It's time to take another look at agroforestry.
Everywhere in the world, NGOs are calling for “zero deforestation” commitments to slow agricultural expansion on forests. At TFT we are supporting companies to make and implement those commitments in their supply chains, starting with understanding where they source their raw materials from, getting traceability and then trying to work with growers of palm plantations (among other crops) to see how they can develop a landscape approach that allows agricultural development and forest conservation to coexist. I am really happy about that and believe it’s one of the most efficient ways to stop massive clearance of forest. It needs to happen urgently.
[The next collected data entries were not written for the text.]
Relaxed structures: AlAs/GaAs on AlP0.75Sb0.25(001)

Each layer is strained to the substrate's lattice, and an alloy is one quasirandom cell.

A superlattice of the two layers (Al6As12Ga6), relaxed in r2SCAN:
24
Lattice="3.9874 0 0 0 3.9874 0 0 0 34.0555" pbc="T T T"
Al 0 0 0.716
As 1.994 0 2.138
Al 1.994 1.994 3.559
As 0 1.994 4.981
Al 0 0 6.403
As 1.994 0 7.825
Al 1.994 1.994 9.247
As 0 1.994 10.668
Al 0 0 12.09
As 1.994 0 13.512
Al 1.994 1.994 14.934
As 0 1.994 16.35
Ga 0 0 17.772
As 1.994 0 19.189
Ga 1.994 1.994 20.605
As 0 1.994 22.021
Ga 0 0 23.437
As 1.994 0 24.853
Ga 1.994 1.994 26.268
As 0 1.994 27.685
Ga 0 0 29.1
As 1.994 0 30.516
Ga 1.994 1.994 31.933
As 0 1.994 33.356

At the same time these commitments reinforce a growing opposition that exists in human minds between forests and agriculture, and it bothers me. Trees and agricultural crops are all vegetal species with roots that are plunging into the same soil, making and using the same organic matter. They breathe the same air and use the same water. They are family. Yet we are opposing them: the wild and the cultivated. The forests and the fields.
For centuries we have cleared forests and trees to make always bigger fields and create space for the agricultural machines. Simple. Isn’t it well proved that trees make shadows which reduce the intensity of the photosynthesis of the cultivated crops and therefore their productivity? Maybe it’s time to seriously question the paradigm inherited from the eighties just as we question other things from that era. It’s time to stop opposing fields and forests, trees and crops.
Not a lot of publicity was made in the media, but as I write the World Congress on Agroforestry is taking place in New Delhi (Feb 10-14). I have heard about agroforestry a few times recently, and interestingly it was through two people who work in big corporations: Jean Manuel Bluet, Sustainable Development Director at Nestlé France; and Howard Shapiro, Chief Agricultural Officer at Mars. Are big corporations taking interest in what seemed to be a “niche” activity reserved for small philanthropic projects?
Agroforestry (which could be defined as the art of farming trees and crops together on the same field to explore their synergy) doesn’t look like a science, so no one really gives it any kind of credit. It’s actually a practice that many smallholders have been using for centuries around the world. It’s a very ancestral practice that has traditionally been used at ‘family scale’.
Badly studied and analysed, struggling to survive in the shadow of the progress of agrochemistry, it has somehow been forgotten. And that’s why it’s never been thought of differently than a niche or a “non scalable solution”. But if we look empirically at its benefits, they are great, numerous and much needed at global scale: trees associated to crops help tackle erosion by limiting runaway and they can help tackle pests more efficiently by reintroducing habitat and therefore diversity in the food chain. Trees can also protect agricultural crops from a warming planet, or against drought. They can contribute to fertilise the soil and bring back organic matter, stimulating the ecosystem with their roots and their microbial partners. The list goes on.
So even if we are taken by the urgency to tackle massive deforestation, we should explore how No Deforestation commitments can truly connect forests and crops and not put them further apart. Agroforestry is without a doubt a key element in bringing forests and agriculture into a peace process. This is where we need to innovate as it could well be the key to building resilience in our changing ecosystems. How can businesses and big corporations encourage this?